On first sight it seems that The Boyfriends have turned up at completely the wrong venue. With their impeccable manners and dandyish suits they seem to think that the booze-splattered Club NME is, in fact, an Oxbridge end-of-term ball in about 1932. Indeed, gentlemanly singer Martin Wallace is sporting a bowtie and implausibly clean white shoes, which must have floated him over the piles of grime in the gloomy streets of Camden outside. The only thing he’s missing is a corsage to give to some lucky dolled-up punter.
Not only have The Boyfriends bought a touch of decorum to tonight’s proceedings, but they’ve also upped the romance ante mightily. Not one, but two couples are ballroom dancing down the front and gazing lustily into one another’s eyes as ‘Remember’ dusts the room in its perfect indie glitter. Elsewhere lumbering drunks embrace each other and shy girls ask shy boys to shuffle along with them. It’s all rather lovely – and is in no small part down to The Boyfriends’ spellbinding way with a melody and the type of unflinching sincerity that is less fashionable than it should be. Take their cover of Kirsty MacColl’s ‘They Don’t Know’, followed by Martin commenting that he’s sent a letter to the Pope asking for MacColl to be canonised – and he probably has.

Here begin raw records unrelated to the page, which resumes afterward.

First-principles data

RPBE ΔSCF on r2SCAN+rVV10 geometries run on pristine Co(0001), Cl atom (in BCl; bonded to B) of reacted BCl3 (split into BCl (on Co) and 2 × Cl (on Co)), 1.19 nm⁻² coverage (remark: its lab check passed, but had no case like this; other products may be lower) finished: core-level Cl 2p3/2 binding energy (from the Fermi level, calibrated to one measured line) = 199.09 eV
ωB97M-V//ωB97X-D3(BJ) run on gas-phase elimination of an atomic fluorine anion from FeF(CO)₂⁻ to leave Fe(CO)₂ (remark: not checked against measurements; the double hybrid and the other functionals disagree; unsure, as CCSD(T) disagrees; spin-contaminated) finished: dissociation energy at 0 K = 3.41 eV
ωB97M-V with measured sublimation enthalpies and rev-vdW-DF2's formation energy of the solid run on reaction 3 Mo(PF3)6(g) + 1/2 Si2H6(g) → Mo3Si(s) + 18 PF3(g) + 3/2 H2(g) (remark: this method missed its lab check) finished: reaction enthalpy at 298 K = 5.18 eV
LAK on r2SCAN geometries run on InGaZnO₄ (amorphous, low density, 5.53 g/cm³), O atom (bonded to 1 In, 1 Ga and 1 Zn; to 2 In and 1 Ga without the defect; 2.86 Å from the defect) at an O vacancy holding one H (charge -1; as H on metal; the missing O was bonded to 1 In, 1 Ga and 1 Zn; nearest metals Ga at 1.8 Å, Zn at 1.9 Å, In at 2.6 Å, Ga at 2.8 Å and Ga at 3.4 Å) (remark: such values missed their lab check; a learned potential made the glass; metals trap two of the electrons, and in HSE06 such forms are almost never as stable as charge +1) finished: quadrupole coupling C_Q of ¹⁷O = 3.61 MHz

DFT results

Q: What does DFT (PBE) give for Rb2HfI5Cl (I4mm) (remark: doubtful: the cell and its end members may not have kept one structure)?
A: The energy of mixing from Rb2HfCl6 and Rb2HfI6 in the Fm-3m structure is 4.454 meV/atom.

Task: estimate the DFT (PBE) result for HfRb2I2Cl4 (I4/mmm) (remark: doubtful: the cell and its end members may not have kept one structure).
Answer: energy of mixing from Rb2HfCl6 and Rb2HfI6 in the Fm-3m structure 8.260 meV/atom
First-principles data

1. dimerized Si(100)-(2×1) surface saturated with one H atom per dimer atom, reaction Hf(NEtMe)4 → Hf(NEtMe)3* + NEtMe* (opening one of the surface's Si-Si bonds; Hf(NEtMe)4 = tetrakis(ethylmethylamido)hafnium), surface cell area 1.18 nm², p = 10 Pa: transition-state theory on r²SCAN+rVV10 (remark: this method missed its lab check on sticking probabilities; crowded by its periodic images; with estimated vibrations) log10 A (s⁻¹), reaction from the adsorbed state, 250 °C 12.8, log10 of the rate constant from the adsorbed state in s⁻¹ at 250 °C 0.1
2. amorphous HfO₂ with 6.7 OH/nm², reaction BuNH2 → C4H10N* + H* (by N-H scission; BuNH2 = butylamine), surface cell area 1.19 nm², p = 10 Pa: transition-state theory on r²SCAN+rVV10 (remark: this method missed its lab check on sticking probabilities; a lower path may exist; one patch of a glass that a learned potential made; with estimated vibrations) log10 A (s⁻¹), reaction from the adsorbed state, 250 °C 12.8, log10 of the rate constant from the adsorbed state in s⁻¹ at 250 °C 1.6
3. amorphous Si3N4 with 4.3 NH2 and 4.3 NH per nm², reaction PhSH → SPh* + H* (by S-H scission, opening one of the surface's Si-N bonds; PhSH = benzenethiol), 1.16 nm² cell, gas at 10 Pa: transition-state theory on r²SCAN+rVV10 (remark: this method missed its lab check on sticking probabilities; a lower path may exist; its edge-sharing tetrahedra may be unusually reactive; one patch of a glass that a learned potential made; the slab has a lower form; with estimated vibrations) log10 A (s⁻¹), reaction from the adsorbed state, 250 °C 12.1, log10 of the rate constant from the adsorbed state in s⁻¹ at 250 °C 4.3
4. amorphous SiO₂ with 4.1 OH/nm², reaction O-H* + RuO4 → O-RuO3(OH)* at a full inhibitor layer of (dimethylamino)trimethylsilane (bound by SiMe3(NMe2) + H* → SiC3H9* + C2H7N; 2.8 per nm²), surface cell area 1.45 nm², p = 10 Pa: transition-state theory on r²SCAN+rVV10 (remark: not checked against measurements; one patch of a glass that a learned potential made; the slab has a lower form; with estimated vibrations) log10 A (s⁻¹), reaction from the adsorbed state, 250 °C 11.2, log10 of the rate constant from the adsorbed state in s⁻¹ at 250 °C -5.3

TPSS gives NbMo3 in No. 221 a lowest ω_opt(Γ) (< 0 if imaginary) of 130.7 cm-1.

DFT-PBE predicts that Ta3Nb in No. 225 has a lowest ω_opt(Γ) (< 0 if imaginary) of 120.3 cm-1.

PET-OMat-S (machine-learned potential) predicts that TaVC2 in No. 123 has a lowest ω_opt(Γ) (< 0 if imaginary) of 199.7 cm-1.

DFT-PBEsol predicts that RbNaO in No. 129 has a lowest ω_opt(Γ) (< 0 if imaginary) of -104.1 cm-1.

PET-MAD-S 1.6 (machine-learned potential) gives GaAl3AsSb3 in No. 8 a lowest ω_opt(Γ) (< 0 if imaginary) of 50.14 cm-1.

PET-MAD-S 1.6 (machine-learned potential) predicts that Hf6AlSiC4 in No. 187 has a lowest ω_opt(Γ) (< 0 if imaginary) of 44.72 cm-1.

PET-OMat-S (machine-learned potential) gives TaAl in P-6m2 a lowest ω_opt(Γ) (< 0 if imaginary) of 205.8 cm-1.

MACE-MPA-0 (machine-learned potential) gives PbSn3O8 in No. 65 a lowest ω_opt(Γ) (< 0 if imaginary) of 84.77 cm-1.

[r2SCAN+rVV10] CdPbAsP [Cc] (remark: doubtful: it includes the strain energy of another functional's geometry): formation energy = 0.01 eV/atom
[DFT (PBEsol)] Pb4SnSTe4 [Cm]: formation energy = -0.38 eV/atom
[r2SCAN meta-GGA] Ru3RhCo3 [R3m] (remark: doubtful): formation energy = 0.16 eV/atom
[rev-vdW-DF2] SiSbSe3 [R-3]: formation energy = -0.33 eV/atom
[DFT-LDA] Cs2NaTiCl6 [Fm-3m] (remark: doubtful: it includes the strain energy of another functional's geometry): formation energy = -2.22 eV/atom
[DFT (PBEsol)] ordered LaSe0.5S1.5 [Pc]: formation energy = -1.91 eV/atom
[rev-vdW-DF2] TiHfPt2Se8 [P2/m]: formation energy = -0.72 eV/atom
[optB88-vdW] Ba8AgAs5 [I-4] (remark: doubtful: it includes the strain energy of another functional's geometry): formation energy = -1.13 eV/atom
[r2SCAN+D3(BJ)-ATM] vacancy-ordered double perovskite rubidium hexachlorostannate(IV): formation energy = -1.82 eV/atom; vs experiment: formation enthalpy -1529 kJ/mol (single crystal, 298 K)
[r2SCAN meta-GGA] Mo2As3 [C2/m]: formation energy = -0.31 eV/atom
[r2SCAN meta-GGA] Nb3MoAl2C2 [P3m1]: formation energy = -0.52 eV/atom
[r2SCAN meta-GGA] B2 LuCd: formation energy = -0.33 eV/atom
[r2SCAN+rVV10] RbSbS2 [P-1]: formation energy = -0.91 eV/atom
[DFT (PBEsol)] magnesium tetraphosphide (MgP4) [P21/c]: formation energy = -0.32 eV/atom
[vdW-DF-C09] HgTl4S2 [P-1] (remark: doubtful: it includes the strain energy of another functional's geometry): formation energy = -0.26 eV/atom
[DFT (PBEsol)] In6PSb5 [C2]: formation energy = -0.08 eV/atom
[HSE06 hybrid DFT] Na3AuCo4O8 [Imm2]: formation energy = -1.33 eV/atom
[PET-MAD-S 1.6 (machine-learned potential)] Ir3RhAl12 [Imm2]: formation energy = -0.74 eV/atom
[PET-MAD-S 1.6 (machine-learned potential)] Ta4Nb2Mo [Cmmm]: formation energy = 0.06 eV/atom
[rev-vdW-DF2] In5Te2SeS2 [R-3m] (remark: doubtful: it includes the strain energy of another functional's geometry): formation energy = -0.43 eV/atom
[LAK] Rb2WClBr5 [I4mm] (remark: doubtful: it includes the strain energy of another functional's geometry): formation energy = -1.38 eV/atom
[r2SCAN meta-GGA] SrSc4Ni5 [P4/mmm]: formation energy = -0.33 eV/atom
[SCAN] caesium hydride (CsH) [P63/mmc] (remark: doubtful: it includes the strain energy of another functional's geometry): formation energy = -0.27 eV/atom; vs experiment: CsH (Fm-3m): formation enthalpy -13 kcal/mol, or -0.282 eV/atom
[HSE06 hybrid DFT] CoNi2 [C2/c] (remark: doubtful: it includes the strain energy of another functional's geometry): formation energy = -0.11 eV/atom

DFT results

Ga2PSb in R3m, neutral Ga-on-Sb antisite (site 1 of 2), 32-atom cell, from the pure elements by DFT-PBEsol (remark: doubtful: it includes the strain energy of another functional's geometry) => defect formation energy 0.62 eV
AgAl in P-6m2, neutral Al-on-Ag antisite, 36-atom cell, Al-rich by DFT-PBE (remark: doubtful: it includes the strain energy of another functional's geometry) => defect formation energy 0.70 eV
NaAuF4 in I4/mcm, neutral F vacancy, 24-atom cell, from the pure elements by DFT-PBE (remark: doubtful) => defect formation energy 2.68 eV
InGa$_{6}$As$_{2}$Sb$_{5}$ in R3m, neutral As$_\text{Sb}$ defect (site 2 of 5), 42-atom supercell, elemental reference states by DFT-PBEsol => defect formation energy -0.27 eV
Sn$_{2}$GeSTe$_{2}$ in P3m1, neutral Te$_\text{Sn}$ defect (3-fold site), 24-atom supercell, elemental reference states by DFT-PBE => defect formation energy 1.55 eV
HfZr2Ti3N6 in P1, neutral Ti vacancy (site 1 of 3), 36-atom cell, from the pure elements by DFT-r2SCAN => defect formation energy 2.64 eV
H2Al2SO3, neutral S vacancy in a sheet, 32-atom cell, from the pure elements by PBE+D3(BJ) (remark: doubtful: it includes the strain energy of another functional's geometry) => defect formation energy 0.51 eV
Li3PS2Se2 in C2, neutral Li vacancy (site 1 of 2), 32-atom cell, from the pure elements by RPBE (remark: doubtful: it includes the strain energy of another functional's geometry) => defect formation energy 2.79 eV
Mg2NCl in R-3m, neutral Mg interstitial, 28-atom cell, from the pure elements by PBE+D3(BJ) (remark: doubtful: it includes the strain energy of another functional's geometry) => defect formation energy 6.95 eV
Ga$_{2}$AlN$_{2}$P in P3m1, neutral O$_\text{i}$ defect, 36-atom supercell, elemental reference states by PBE+D3(BJ) (remark: doubtful: it includes the strain energy of another functional's geometry) => defect formation energy -1.24 eV
TiVP4O14 in P1, neutral O interstitial, 40-atom cell, from the pure elements by DFT-r2SCAN (remark: doubtful: it includes the strain energy of another functional's geometry) => defect formation energy 1.96 eV
ordered YSc$_{1.5}$In$_{0.5}$N$_{3}$ in Cm, neutral In$_\text{i}$ defect, 24-atom supercell, elemental reference states by DFT-PBEsol => defect formation energy 9.89 eV
TiSiC2 in P3m1, neutral O interstitial, 36-atom cell, from the pure elements by DFT-r2SCAN (remark: doubtful: it includes the strain energy of another functional's geometry) => defect formation energy -1.56 eV
rhodium metal in Fm$\bar{3}$m, neutral B$_\text{i}$ defect, 27-atom supercell, elemental reference states by MACE-MPA-0 (machine-learned potential) => defect formation energy -0.21 eV
Mg2Si in Fm-3m, neutral Mg vacancy, 24-atom cell, Mg-rich by DFT-r2SCAN (remark: doubtful) => defect formation energy 2.10 eV
Sr$_{2}$TiTaO$_{6}$ in P4/mmm, neutral H$_\text{i}$ defect, 30-atom supercell, elemental reference states by DFT-r2SCAN => defect formation energy 2.81 eV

{"formula": "amorphous InGaZnO4 (a-InGaZnO4)", "case": "O atom (bonded to 1 In, 1 Ga and 1 Zn; 3.18 Å from the defect) at interstitial H (charge -1; as H on metal; nearest metals Zn at 1.6 Å, In at 1.9 Å, Zn at 2.6 Å, Ga at 3.0 Å and In at 3.3 Å)", "xc": "HSE06 on r2SCAN geometries", "remark": "such values missed their lab check; a learned potential made the glass; usually not the lowest form at this charge", "quadrupole coupling C_Q of ¹⁷O [MHz]": 5.26}
{"formula": "non-crystalline Ga-Zn oxide of metal composition Ga:Zn = 1:2", "case": "O atom (bonded to 1 Ga and 3 Zn at 1.89 to 2.02 Å), pristine, quenched model 1", "xc": "LAK on r2SCAN geometries", "remark": "such values missed their lab check; a learned potential made the glass", "quadrupole coupling C_Q of ¹⁷O [MHz]": 2.84}
{"formula": "amorphous InGaZnO_x (In/Ga/Zn molar ratio 2/1/1)", "case": "O atom (bonded to 3 In and 1 Zn at 1.93 to 2.49 Å), pristine, quenched model 2", "xc": "HSE06 on r2SCAN geometries", "remark": "such values missed their lab check; a learned potential made the glass", "quadrupole coupling C_Q of ¹⁷O [MHz]": 1.83}
{"formula": "non-crystalline Ga-Zn oxide of metal composition Ga:Zn = 1:1", "case": "O atom (bonded to 4 Zn at 1.96 to 2.09 Å), pristine, quenched model 2", "xc": "r2SCAN with semicore states", "remark": "such values missed their lab check; a learned potential made the glass", "quadrupole coupling C_Q of ¹⁷O [MHz]": 0.97}
{"formula": "non-crystalline In-Ga oxide of metal composition In:Ga = 3:1", "case": "O atom (bonded to 3 In and 1 Ga; to 4 In without the defect; 3.76 Å from the defect) at an O vacancy (charge +2; the missing O was bonded to 3 In and 1 Ga; nearest metals Ga at 1.9 Å, In at 2.3 Å, In at 2.5 Å, In at 2.5 Å and In at 3.4 Å)", "xc": "r2SCAN", "remark": "such values missed their lab check; a learned potential made the glass; includes a lasting rearrangement of the glass", "quadrupole coupling C_Q of ¹⁷O [MHz]": 3.59, "field-gradient asymmetry η": 0.48}
{"formula": "amorphous InGaZnO_x (In/Ga/Zn molar ratio 3/1/1)", "case": "O atom (bonded to 2 In and 2 Zn; 3.89 Å from the defect) at an O vacancy (charge +2; the missing O was bonded to 3 In; nearest metals In at 2.1 Å, In at 2.2 Å, In at 2.3 Å, In at 3.2 Å and In at 3.3 Å)", "xc": "LAK on r2SCAN geometries", "remark": "such values missed their lab check; a learned potential made the glass", "quadrupole coupling C_Q of ¹⁷O [MHz]": 2.47}
{"formula": "amorphous In-Ga-Zn oxide (In:Ga:Zn = 2:1:3)", "case": "O atom (bonded to 4 In; 3.50 Å from the defect) at interstitial H (charge -1; as a hydroxyl; nearest metals Zn at 2.4 Å, Ga at 2.5 Å, In at 2.7 Å, In at 2.7 Å and In at 2.7 Å)", "xc": "r2SCAN", "remark": "such values missed their lab check; a learned potential made the glass; metals trap two of the electrons, and in HSE06 such forms are almost never as stable as charge +1; includes a lasting rearrangement of the glass", "quadrupole coupling C_Q of ¹⁷O [MHz]": 2.60, "field-gradient asymmetry η": 0.82}
{"formula": "amorphous In-Ga-Zn oxide (In:Ga:Zn = 4:2:3)", "case": "O atom (bonded to 1 In, 1 Ga and 2 Zn at 1.97 to 2.15 Å), defect-free, quenched sample 2", "xc": "r2SCAN", "remark": "such values missed their lab check; a learned potential made the glass", "quadrupole coupling C_Q of ¹⁷O [MHz]": 3.93, "field-gradient asymmetry η": 0.56}
{"formula": "amorphous InGaZnO_x (In/Ga/Zn molar ratio 2/2/1)", "case": "O atom (bonded to 2 In and 1 Zn at 1.97 to 2.15 Å), pristine, quenched model 5", "xc": "r2SCAN", "remark": "such values missed their lab check; a learned potential made the glass", "quadrupole coupling C_Q of ¹⁷O [MHz]": 5.69, "field-gradient asymmetry η": 0.42}
{"formula": "amorphous In-Zn oxide (In:Zn = 2:1)", "case": "O atom (bonded to 3 In and 1 Zn; 2.88 Å from the defect) at an O vacancy holding one H (charge +1; as H on metal; the missing O was bonded to 3 In; nearest metals In at 2.0 Å, In at 2.1 Å, In at 2.8 Å, In at 3.3 Å and In at 3.7 Å)", "xc": "HSE06 on r2SCAN geometries", "remark": "such values missed their lab check; a learned potential made the glass", "quadrupole coupling C_Q of ¹⁷O [MHz]": -2.02}
{"formula": "amorphous InGaZnO_x (In/Ga/Zn molar ratio 4/1/1)", "case": "O atom (bonded to 1 In and 2 Ga at 1.87 to 2.05 Å), pristine, quenched model 3", "xc": "HSE06 on r2SCAN geometries", "remark": "such values missed their lab check; a learned potential made the glass", "quadrupole coupling C_Q of ¹⁷O [MHz]": 4.96}
{"formula": "amorphous In-Ga-Zn oxide (In:Ga:Zn = 1:3:2)", "case": "O atom (bonded to 2 In, 1 Ga and 1 Zn; 3.31 Å from the defect) at interstitial H (charge -1; as a hydroxyl; nearest metals Ga at 2.4 Å, Ga at 2.4 Å, In at 2.6 Å, In at 2.6 Å and Ga at 3.0 Å)", "xc": "r2SCAN", "remark": "such values missed their lab check; a learned potential made the glass; it may ionize in a larger cell; metals trap two of the electrons, and in HSE06 such forms are almost never as stable as charge +1", "quadrupole coupling C_Q of ¹⁷O [MHz]": 4.02, "field-gradient asymmetry η": 0.12}
{"formula": "amorphous InGaZnO_x (In/Ga/Zn molar ratio 1/2/1)", "case": "O atom (bonded to 1 In, 2 Ga and 1 Zn; 2.86 Å from the defect) at interstitial H (charge -1; as a hydroxyl; nearest metals Ga at 2.5 Å, Ga at 2.6 Å, Zn at 2.6 Å, In at 2.8 Å and Ga at 2.8 Å)", "xc": "HSE06 on r2SCAN geometries", "remark": "such values missed their lab check; a learned potential made the glass; it may ionize in a larger cell; metals trap two of the electrons, and in HSE06 such forms are almost never as stable as charge +1", "quadrupole coupling C_Q of ¹⁷O [MHz]": 1.74}
{"formula": "amorphous InGaZnO_x (In/Ga/Zn molar ratio 3/1/2)", "case": "O atom (bonded to 4 In at 2.08 to 2.63 Å), pristine, quenched model 6", "xc": "r2SCAN", "remark": "such values missed their lab check; a learned potential made the glass", "quadrupole coupling C_Q of ¹⁷O [MHz]": -2.64, "field-gradient asymmetry η": 0.73}
{"formula": "amorphous InGaZnO_x (In/Ga/Zn molar ratio 2/1/2)", "case": "O atom (bonded to 3 In; to 2 In and 1 Zn without the defect; 3.53 Å from the defect) at an O vacancy (charge +2; the missing O was bonded to 1 In and 3 Zn; nearest metals Zn at 1.8 Å, Zn at 2.7 Å, In at 3.1 Å, Zn at 3.5 Å and Ga at 3.6 Å)", "xc": "r2SCAN", "remark": "such values missed their lab check; a learned potential made the glass; includes a lasting rearrangement of the glass; the sign means little, as η is near 1", "quadrupole coupling C_Q of ¹⁷O [MHz]": -4.65, "field-gradient asymmetry η": 0.97}
{"formula": "amorphous In-Ga-Zn oxide (In:Ga:Zn = 5:1:3)", "case": "O atom (bonded to 2 In and 1 Zn; 1.66 Å from the defect) at interstitial H (charge -1; as a hydroxyl; nearest metals Zn at 2.7 Å, In at 2.8 Å, In at 2.8 Å, In at 2.8 Å and Zn at 2.9 Å)", "xc": "HSE06 on r2SCAN geometries", "remark": "such values missed their lab check; a learned potential made the glass; it may ionize in a larger cell; metals trap two of the electrons, and in HSE06 such forms are almost never as stable as charge +1; includes a lasting rearrangement of the glass", "quadrupole coupling C_Q of ¹⁷O [MHz]": -4.15}
{"formula": "amorphous InGaZnO_x (In/Ga/Zn molar ratio 3/2/1)", "case": "O atom (bonded to 1 In and 2 Ga; 3.49 Å from the defect) at interstitial H (charge +1; as a hydroxyl; nearest metals Zn at 2.4 Å, Ga at 2.5 Å, In at 2.6 Å, In at 2.9 Å and Ga at 3.0 Å)", "xc": "LAK on r2SCAN geometries", "remark": "such values missed their lab check; a learned potential made the glass", "quadrupole coupling C_Q of ¹⁷O [MHz]": 4.24}
{"formula": "amorphous In-Zn oxide (In:Zn = 1:3)", "case": "O atom (bonded to 1 In and 3 Zn; 3.37 Å from the defect) at an O vacancy (charge +2; the missing O was bonded to 3 In and 1 Zn; nearest metals In at 2.0 Å, In at 2.2 Å, In at 2.6 Å, Zn at 2.8 Å and Zn at 2.9 Å)", "xc": "HSE06 on r2SCAN geometries", "remark": "such values missed their lab check; a learned potential made the glass; includes a lasting rearrangement of the glass; the sign means little, as η is near 1", "quadrupole coupling C_Q of ¹⁷O [MHz]": -4.00}
{"formula": "amorphous In-Zn oxide (In:Zn = 1:1)", "case": "O atom (bonded to 1 In and 3 Zn at 1.95 to 2.36 Å), defect-free, quenched sample 1", "xc": "r2SCAN", "remark": "such values missed their lab check; a learned potential made the glass", "quadrupole coupling C_Q of ¹⁷O [MHz]": -1.49, "field-gradient asymmetry η": 0.44}
{"formula": "amorphous InGaZnO_x (In/Ga/Zn molar ratio 1/1/4)", "case": "O atom (bonded to 1 In and 3 Zn; 3.55 Å from the defect) at interstitial H (charge +1; as a hydroxyl; nearest metals Zn at 2.4 Å, Zn at 2.4 Å, Zn at 2.5 Å, Zn at 2.7 Å and Zn at 2.8 Å)", "xc": "r2SCAN", "remark": "such values missed their lab check; a learned potential made the glass", "quadrupole coupling C_Q of ¹⁷O [MHz]": -2.05, "field-gradient asymmetry η": 0.19}
{"formula": "amorphous InGaZnO_x (In/Ga/Zn molar ratio 1/4/1)", "case": "O atom (bonded to 2 Ga and 1 Zn; 3.81 Å from the defect) at interstitial H (charge -1; as H on metal; nearest metals Ga at 1.5 Å, Zn at 1.7 Å, Ga at 2.9 Å, Ga at 3.3 Å and Ga at 3.4 Å)", "xc": "r2SCAN", "remark": "such values missed their lab check; a learned potential made the glass; usually not the lowest form at this charge", "quadrupole coupling C_Q of ¹⁷O [MHz]": 5.06, "field-gradient asymmetry η": 0.54}
{"formula": "amorphous InGaZnO_x (In/Ga/Zn molar ratio 10/1/1)", "case": "O atom (bonded to 3 In; 3.53 Å from the defect) at an O vacancy holding one H (charge -1; as H on metal; the missing O was bonded to 3 In; nearest metals Ga at 1.6 Å, In at 2.1 Å, In at 2.1 Å, In at 2.2 Å and In at 3.9 Å)", "xc": "r2SCAN", "remark": "such values missed their lab check; a learned potential made the glass; it may ionize in a larger cell; metals trap two of the electrons, and in HSE06 such forms are almost never as stable as charge +1", "quadrupole coupling C_Q of ¹⁷O [MHz]": -4.46, "field-gradient asymmetry η": 0.88}
{"formula": "amorphous Ga2O3 (a-Ga2O3)", "case": "O atom (bonded to 3 Ga; 3.73 Å from the defect) at an O vacancy (charge +2; the missing O was bonded to 3 Ga; nearest metals Ga at 1.9 Å, Ga at 2.1 Å, Ga at 2.3 Å, Ga at 3.0 Å and Ga at 3.1 Å)", "xc": "HSE06 on r2SCAN geometries", "remark": "such values missed their lab check; a learned potential made the glass; includes a lasting rearrangement of the glass", "quadrupole coupling C_Q of ¹⁷O [MHz]": 5.22}
{"formula": "amorphous In-Ga-Zn oxide (In:Ga:Zn = 5:1:6)", "case": "O atom (bonded to 2 In, 1 Ga and 1 Zn; 3.32 Å from the defect) at an O vacancy (charge +2; the missing O was bonded to 4 In; nearest metals In at 1.8 Å, In at 2.2 Å, In at 2.2 Å, In at 2.8 Å and In at 3.6 Å)", "xc": "LAK on r2SCAN geometries", "remark": "such values missed their lab check; a learned potential made the glass; includes a lasting rearrangement of the glass", "quadrupole coupling C_Q of ¹⁷O [MHz]": -3.20}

First-principles data

compound; space group; case; method; calculated band-gap energy [eV]
PbZn3S4; P-43m; -; HISS+SOC; 1.81
Cd4SnSe5; I4/mmm; +1% [110] uniaxial strain; MS1; 0.00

Calculated properties

DFT-r2SCAN gives Ta2Ni/ZnSe (110) an interfacial energy γ of 1.02 J/m2.
DFT-r2SCAN gives ZrCr2/4H-SiC (0001) an interfacial energy γ of 0.24 J/m2.
DFT-r2SCAN predicts that YGa2/AlGaSb2 (110) has an interfacial energy γ of 0.61 J/m2.
DFT-r2SCAN predicts that C49-TiSi2/AlGaN2 (10-10) has an interfacial energy γ of 1.33 J/m2.
DFT-r2SCAN gives Sc3CoC4/GaN (10-10) an interfacial energy γ of 0.73 J/m2.
DFT-r2SCAN gives Ir/α-Ga2O3 (0001) an interfacial energy γ of 2.57 J/m2.
DFT-r2SCAN gives Ta on AlN(0001) an interfacial energy γ of 1.99 J/m2.
DFT-r2SCAN gives Pb/AlGaN2 (10-10) an interfacial energy γ of 1.74 J/m2.
DFT-r2SCAN predicts that Zr/Ge (100) has an interfacial energy γ of -2.04 J/m2.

They continue to dish out more of their Smiths-ian rock in the shape of the Pimm’s-soaked pop of ‘British Summer Time’ and the heart-breaking tale of faded emotion that is ‘Once Upon A Time’ – all members skipping about the stage embracing the end of the affair with all the perkiness they can muster, whilst still managing to keep a good grip on their instruments. Closing with the epic fuzz-monster ‘There Is Always Hope’, they leave the crowd with warm hearts and, if they’re lucky, a stolen smooch from the piece of indie totty they’ve had their eye on all night. Amen.